Every association board has a constitution that specifies director terms. Most have three-year terms, with directors typically eligible to serve two terms. This means every three years, somewhere between a third and a half of the board turns over by design. The turnover is not a surprise. It is mechanically scheduled.
And yet most association boards have no formal succession plan. They have a constitution that tells them when directors must rotate off. They have an election or nomination process that selects new directors when vacancies arise. They do not have, in any meaningful sense, a plan for which capabilities they will need on the board in three years, who might bring those capabilities, or how they will develop a pipeline of candidates over time.
This isn't unusual. It's almost universal. The cost is real, and it lands visibly only when something goes wrong.
What the absence of a plan actually produces
When a director leaves — at the end of their term, or earlier for personal reasons — the board responds reactively. The nomination period opens. Members who are interested put themselves forward. The board selects from whoever applied. The new director joins.
The result is a board composition that emerges from the supply of self-nominated members, rather than from the strategic needs of the organisation. The supply of self-nominated members has its own dynamics. Certain personality types are more likely to volunteer. Certain professional backgrounds are over-represented. Certain demographic patterns repeat. Certain skills appear consistently; others almost never do.
Across multiple boards I've worked with, the consistent pattern is: lots of senior practitioners from the dominant member profession, very few people with strategic or commercial capability, almost no one with technology or AI experience, and a demographic profile that doesn't match the membership the board is supposed to represent.
Each individual director nomination decision is reasonable. The cumulative result is a board that doesn't have the capabilities the organisation needs in 2026 and beyond. The gap shows up in governance failure modes that the board doesn't recognise as governance failure modes, because the people who would notice them aren't on the board.
The capabilities most boards lack
The capability gaps are roughly consistent across associations. The boards that have done capability audits in the past two years tend to discover the same shortfalls.
Strategic and commercial experience. Most association boards are heavy with senior practitioners from the dominant member profession. Few have directors with experience running businesses, scaling organisations, or making the kinds of strategic trade-offs that association CEOs need oversight on.
Financial sophistication. Most boards have one or two directors with financial qualifications. Most decisions involving financial risk require more than that. Boards with one finance person create a dependency on that person's judgement that other directors can't easily challenge.
Technology and AI literacy. Almost no association board I've seen has more than one director with substantive technology background. AI governance is now a serious board responsibility. Most boards are not equipped to exercise it well, and the gap is widening as the technology moves faster than board composition.
Sector-adjacent experience. Boards that are composed entirely of insiders to the member profession tend to develop blind spots that only outsiders would notice. A board with one or two directors who bring perspective from adjacent sectors — regulators, related professions, sector customers — sees more.

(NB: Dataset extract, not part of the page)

DFT results

ilmenite-type NdLuO3, stress-free, space group R-3 / r²SCAN+rVV10 (remark: not checked against measurements; the ilmenite-type cell's phonons weren't tested) / mean bond length of Nd: 2.380 Å / effective coordination number of Nd: 5.8 / mean bond length of Lu: 2.215 Å / effective coordination number of Lu: 5.9
NdScO3 perovskite, unstressed Pnma phase / r²SCAN+rVV10 (remark: not checked against measurements) / mean bond length of Nd: 2.459 Å / shortest bond of Nd: 2.334 Å / effective coordination number of Nd: 6.5 / largest displacement of Nd from its ideal site: 0.33 Å / mean bond length of Sc: 2.097 Å / shortest bond of Sc: 2.087 Å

Member diversity. Most boards under-represent younger members, members from regional or rural areas, members from underrepresented demographic groups, and members from less established practice settings. The board claims to represent the membership but visibly represents a narrow slice of it.
What a real succession plan looks like
The boards that handle this well share a few practices.
One: an annual board composition review. Not just a list of current directors. An honest assessment of the capabilities currently on the board versus the capabilities needed over the next three years. Where are the gaps? Which gaps will widen as current directors rotate off?
Two: a documented capability matrix. Each director's contribution mapped against the capabilities the board needs. Updated annually. Used in nomination conversations to identify what the board is actively looking for, rather than waiting to see who self-nominates.
Three: deliberate pipeline development. Identifying members with potential for future director roles, two or three years in advance. Giving them committee or working group experience as preparation. Building relationships that mean, when a vacancy arises, there are credible candidates the board has reason to encourage rather than just whoever applies.
Four: nomination process design. Most association nomination processes are passive. The board publishes a notice; members nominate themselves; the board chooses from whoever applied. Active processes go further: the board specifies what capabilities it's seeking, actively encourages candidates from underrepresented groups to consider applying, and is willing to leave a position vacant or extend a recruitment period rather than fill a gap with a candidate who doesn't match the capability profile.
The board you have in three years will be the board you planned for. If you didn't plan, you got the board the self-nomination process delivered. They are rarely the same.
Why this conversation gets avoided
Succession planning is uncomfortable for boards because it forces the current directors to assess themselves. The conversation about what capabilities the board needs in three years is also a conversation about which current directors might not bring those capabilities. That's a difficult discussion to have in a room where everyone has a vote.
Most boards avoid the discomfort by treating succession as a process problem to be solved when vacancies arise, rather than a composition challenge to be planned against. The avoidance is understandable. It's also expensive.
If your board has not had a substantive succession conversation in the past 12 months, the start of the next year is the time to schedule one. It belongs at a strategic planning session, not a regular board meeting. It requires preparation and external facilitation in some cases. It is hard. It is also more important than almost anything else the board will do this year.
The conversation that boards keep avoiding is the conversation that, in three years, the board will wish it had had.